SEOUL, Aug. 14 (Korea Bizwire) — Let’s try a thought experiment for a moment. Picture in your mind, an empty, crushed aluminum soda can. It’s slightly sticky around the edges and speckled with dirt. Got it? Now, picture in your mind a one month-old puppy. It’s fluffy, helpless and frightened. See the connection?
If you’re wondering how anyone might compare the two without being crazy, I would say that for certain portion of the Korean population, the connection between the two may be stronger than you or they realize.
ABANDONED DOGS ON THE RISE
Recently released statistics show a troubling trend. Official figures reveal that last year, 174 dogs were abandoned on average every day. This count is backed up by data released by the Ministry of Agriculture, Food and Rural Affairs showing the number of abandoned dogs has been increasing in the past few years. In 2014, a total of 59,180 abandoned animals were found. Two years later, the number increased to 63,602.
The rise in abandoned animals may simply be a cause of the rapid popularization of pet ownership. Without poring over reams of statistics, any Seoulite will confirm that the number of pet dogs in their neighborhood is growing. Furthermore, as the number of pet owners increaseㄴ, so too does the number of bad pet owners. So the spike in abandoned animals in 2016 compared to previous years may merely reflect the increase in pet ownership.
HOLIDAY SEASON PRIME TIME FOR PET ABANDONMENT
According to statistics released by the city of Chungju, when the summer holiday season officially started this year, the number of animals brought into the city’s animal shelter for abandoned animals was overwhelming. In fact, the number of animals was 18 percent higher than normal. Why are there more abandoned animals during the summer?
The director of the Animal Protection Center in Chungju believes that it’s because the animals are an impediment to their owners. “People abandon their animals and go on holiday based on the excuse that taking care of them throughout the holiday season is too difficult,” he said.
If the director’s position is correct (Chungju’s animal shelter is currently over capacity, with a cat that had recently given birth living in a bathroom due to the lack of space), then this raises a number of questions, including one very important one – why this is happening?

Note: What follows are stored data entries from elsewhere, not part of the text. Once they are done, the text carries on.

DFT results

crystal	symmetry	system	functional	remark	result	measured
Ba2WTeO8	I-4	-	HSE06@PBE	-	theoretical bandgap 4.85 eV	-
InGaSb2	P3m1	-	GGA-PBEsol	-	incompressibility 47 GPa	-
ReHfSi	P-62m, No. 189	(10-10) facet, t_film = 12.0 Å	r²SCAN	-	E_surf 3.01 J/m^2	-
In4SbAsP2	P-42m	-	GGA-PBE	-	formation energy -0.17 eV per atom	-
NiCo2Fe3	P4/mmm, No. 123	-	GGA-PBE	-	magnetic moment 2.08 μB/atom	-
Bh PtCo	-	(11-20) facet, t_film = 9.4 Å	GGA-PBE	-	WF 4.51 eV	-
SnTiMg2O6	R3, No. 146	-	GGA-PBEsol	-	hole effective mass mh* harmonically averaged over directions 1.575 m_e	-
ordered Sc0.25Al0.75N	Cm, No. 8	hafnium-on-scandium substitution (site 2 of 2), 1 out of 4	HSE	-	theoretical maximum bandgap in the neighbourhood of the Fermi energy 3.558 eV; theoretical occupied-unoccupied gap 0.697 eV; total spin magnetic moment of the cell 0.999 Bohr magnetons; largest on-site spin moment 0.203 Bohr magnetons	-
BaCu2Se2	I4/mmm	neutral Se vacancy, 25-atom cell, from the pure elements	PET-MAD-S 1.6+D3(BJ) (machine-learned potential)	-	E_f 3.19 eV	-
WTaSe4	P-6m2, No. 187	neutral missing tungsten atom, pure-element reservoirs, 24-atom supercell	rev-vdW-DF2	-	E_f 4.49 eV	-
Hg3STe2	P3m1, No. 156	cadmium-on-mercury substitution (next to 4 Te), 1 out of 12	r2SCAN0	-	theoretical maximum bandgap in the neighbourhood of the Fermi energy 0.649 eV; theoretical occupied-unoccupied gap 0.649 eV	-
AlCuAg2	P3m1, No. 156	-	GGA-PBEsol	-	DOS near EF (about ±0.2 eV) 0.202 states/eV per atom; GH 43.46 GPa; isotropic Young's modulus in the Voigt–Reuss–Hill (VRH) scheme 116.5 GPa; C11 180.7 GPa; C12 95.49 GPa; C13 84.35 GPa	-
H2CdO2	P-3m1, No. 164	2D slab, 3 monolayers	PBE+D3(BJ)	-	CBM effective mass 0.31 m_e	-
ordered Sb2Se1.5Te1.5	P-1, No. 2	neutral missing tellurium atom (6-fold site), pure-element reservoirs, 30-atom supercell	PBEsol+D3(BJ)	doubtful: it includes the strain energy of another functional's geometry	E_f 1.89 eV	-
TiO2	Pnma, No. 62	(001) facet, t_film = 9.0 Å	GGA-PBE	-	ionization energy 6.59 eV	TiO2 (P42/mnm): ionisation energy 7.57 eV (single crystal, (001) face, UPS work function plus XPS valence-band edge)
MoWTe4	-	sheet	rSCAN	-	WF 4.62 eV	-
Ga3InMg2O8	R-3m, No. 166	neutral missing oxygen atom (next to 2 Ga, 1 In and 1 Mg), pure-element reservoirs, 28-atom supercell	DFT-LDA	doubtful: it includes the strain energy of another functional's geometry	E_f 5.35 eV	-
ordered Sn0.5Ge0.5O2	Cmmm, No. 65	(010) facet, t_film = 13.1 Å	HSE06@PBE	-	ionization energy 8.80 eV	-
Ta2O5	Cmmm	-	r2SCAN+rVV10	-	theoretical maximum bandgap in the neighbourhood of the Fermi energy 2.582 eV; theoretical occupied-unoccupied gap 2.582 eV	Ta2O5 (phase not stated): band gap 3.9 eV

Are animals being abandoned because of the cost required to find someone to care for them while their owners are away? There has been an increase in “animal hotels”, which are exactly what they sound like. However, they are not known for being cheap, which may keep pet owners away. In addition, the hiring of pet sitters is still relatively new to Korea, and thus owners may refuse spend on such options.
But “too expensive” doesn’t seem to be a good explanation. In general, pets are not cheap. Buying, feeding, taking them to the vet all require time and money. If an owner has been raising a pet for some time, he or she would be aware of this. It seems unlikely the owner would balk at an expensive fee and decide to abandon the pet.
There is a possible answer to the why. The answer is that the adorable puppies are just objects of fleeting fancy and nothing more. This is hardly a groundbreaking observation, but perhaps this strikes ever closer to the heart of Korean consumerism than what appears on the surface.
Like the underground hallways lined with clothing shops and shoe stores that hawk seasonal, disposable clothing, like the ice cold bottles of beer and plastic containers filled with tantalizing delights that end up as litter on the beaches of Korea’s supposed “best” holiday destinations, so too are the puppies a seasonal delight that will be discarded onto the garbage heap.
When it looks good, keep it. When it doesn’t, get rid of it. That’s why the clothes are so cheap in the hundreds of stalls one passes on the way to hop on the subway. The value wears out quick.
Thinking of the trash that rests on the ground in many pockets of the city, and the toys, bottles, clothes, blankets, bones and other food remains that lie strewn about on beaches and parks after a hot summer day, one might question whether the tens of thousands of dogs being abandoned isn’t an aberration. Rather, it’s merely an extension of a carelessness in disposing of things that were once desired but are no longer.
To see a pet as an “animal” as opposed to a “family member” is one thing, but to dispose of it like one would a cigarette butt, by dropping it onto the street when no one is looking, that’s something else entirely. One can argue about the morality of treating life like an object, about social transformation so deep that a pet is no longer a “family member”, but what is truly damning is the portrait of a portion of society that gives the whole a bad name.A portion of society that does believe, whether it realizes it or not, that a puppy equals a crushed soda can.